I just saw this from a Yahoo alert in my Inbox, and had to share.
It starts with a nice "round-up" piece in the Columbia Journalism Review,
Kerry On:
John Kerry gave an effective speech at the DNC last night that skillfully bridged his friendship with McCain, with a critique of his policies.
The speech has gotten many tablespoons of gooey praise—here, here, and here (and here and here and here). It’s one big blogospheric hug for Kerry. (All of which doesn’t negate the praise, but if you want just a tad more perspective than “Best Speech of Convention” or “awesome, like totally rad, he blew me out of the water,” here’s a more sedate, two-steps-back take on it.)

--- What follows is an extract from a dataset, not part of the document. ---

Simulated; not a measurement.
{"formula": "CuNbTe2", "space_group": "P2_1/m", "property": "electric field gradients and quadrupole couplings", "method": {"name": "r²SCAN", "program": "dft", "known_error": "In our tests on 74 crystals, 83 quadrupole couplings of various elements lay typically 10% from the measured ones, and within 25% four times in five, though small ones can be far off."}, "notes": ["The gradients are for atoms at rest. Vzz is the tensor's principal value of largest size. A coupling is the size of eQVzz/h, for the isotope's tabulated quadrupole moment Q (Stone, IAEA, INDC(NDS)-0833, 2021). A site's number counts its element's sites in the structure's order.", "Spin–orbit coupling is left out, which can move the gradients at and beside Te. In our tests it moved some heavy elements' by next to nothing, and Bi's in Bi₂Se₃ by over half."], "caution": "Some of these results are doubtful; see the notes after them.", "values": {"sites": {"Cu": {"Vzz_1e21_V_per_m2": 2.05, "asymmetry": 0.51, "Vzz_axis": "at 81° to its shortest bond (to Cu)", "isotope": "63Cu", "quadrupole_coupling_size_MHz": 10.9, "highest_NQR_line_MHz": 5.7}, "Nb": {"Vzz_1e21_V_per_m2": -4.11, "asymmetry": 0.45, "isotope": "93Nb", "quadrupole_coupling_size_MHz": 31.8, "highest_NQR_line_MHz": 5.22}, "Te1": {"Vzz_1e21_V_per_m2": 9.26, "asymmetry": 0.62}, "Te2": {"Vzz_1e21_V_per_m2": -13.2, "asymmetry": 0.59}}}, "structure": {"cell": {"a": 6.784, "b": 3.851, "c": 7.32, "beta": 108.39}, "sites": [["Cu", "2e", 0.1032, 0.25, 0.0921], ["Nb", "2e", 0.3263, 0.25, 0.506], ["Te", "2e", 0.506, 0.25, 0.2134], ["Te", "2e", 0.9942, 0.25, 0.7089]], "relaxed_in": "r²SCAN", "starting_structure": "a calculated one from the Materials Project"}, "ground_state": {"method": "r²SCAN", "program": "dft", "energy_above_hull_meV_per_atom": 24, "magnetic_order": "none"}, "notes_on_the_results": {"notes": ["By Löwdin's projections, Cu's d orbitals hold 9.80 electrons, and dxy + dx²−y² − (dxz + dyz)/2 − dz² is +0.03, with z along the axis of Vzz. These counts move charge from anions to cations, so they compare only between sites with like neighbours, and to about 0.03 electron. A positive imbalance makes Vzz more positive, but uneven p orbitals, which aren't counted, often outweigh it.", "At Nb, Te1 and Te2, a coarser mesh of k-points may change the gradient by up to a quarter, or by 0.04 × 10²¹ V/m² where it is small."]}, "run_times": {"this_property": ["r²SCAN single point with electric field gradients, 2 runs (8 atoms): 21 s (1,080 k-points) and 35 s (2,112 k-points) on 16 vCPUs.", "r²SCAN single point (8 atoms, 490 k-points): 17 s on 16 vCPUs (Intel Xeon).", "Together these used 19 vCPU-minutes."]}}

So I thought hmmm, let's take a look at that
"more sedate" link (Matthew Yglesias' blog at ThinkProgress). I was pleasantly surprised, not just by the article, but especially by the comments. (Is anyone from here commenting there? Because there's definitely people who "get it" there.) (emphasis is in original)
One thing I don’t think people always understand about Kerry is that he was talked about as a likely presidential contender as far back as the early 1970s. Consequently, his entire political career in Massachusetts was understood as a precursor to a presidential run. This, in turn, led to a tendency among other Massachusetts Democrats to unfairly assume that each and every case of Kerry doing something they weren’t thrilled with reflected his opportunistic drive for the White House. For the past two years or so has been the first time in decades when it’s been clear that Kerry won’t ever be president, so his action can be — and be seen as — merely the actions of a United States Senator with a safe seat and a passionate concern for certain issues and causes. As with Al Gore’s somewhat similar liberation from Presidential ambitions, I think in part it’s about letting him find his own voice but also in large part about his voice finally being heard as his own rather than read through the lens of devious ambition.
I think that last line is a really important point. I get so frustrated with people instantly imposing negative interpretations on other peoples' actions when in fact they don't really have any solid evidence for those interpretations. I've seen so much of that with the bashing of JK in the blogosphere that's it's good to see someone who gets it.
Maybe that's one reason JK seems so happy lately? Less people automatically assuming the worst of him every time he turns around, because one of the reasons (unsubstantiated as it was) has gone away?
Oh and about those comments. There is a surprisingly high ratio of good, intelligent comments there. For one example, this fellow Petr (comment #3) knows what's what:
I think Kerry ran an excellent campaign in 2004 and would have won if A) Democrats weren’t continually sniping him (Carville and Coehlo most egregiously… causing him to run flanking maneuvers all the way up to the election) and 2) Bush/Cheney/Rove hadn’t used the entire apparatus of the government (Terror alerts anybody? Haven’t seen but one or two since…) It’s kinda unfair to put anything on Kerry when his allies tried to trip him up and the opposition didn’t succeed on legitimate terms.
It’s also worth noting that, in a call to President Clinton, Kerry refused Clintons advice to embrace the anti-gay marriage amendment cause as a means of triangulating against Bush. From a purely Machiavellian POV, this is advice that would almost certainly have given Kerry the push over the top. That Kerry refused to do so may have cost him the election but saved him his soul. That America still produces men like John Kerry gives me hope.
"That America still produces men like John Kerry gives me hope." Yeah, me too. And when I find a few comments in the vast blogosphere wasteland that recognize what's special about men like John Kerry, that gives me hope too.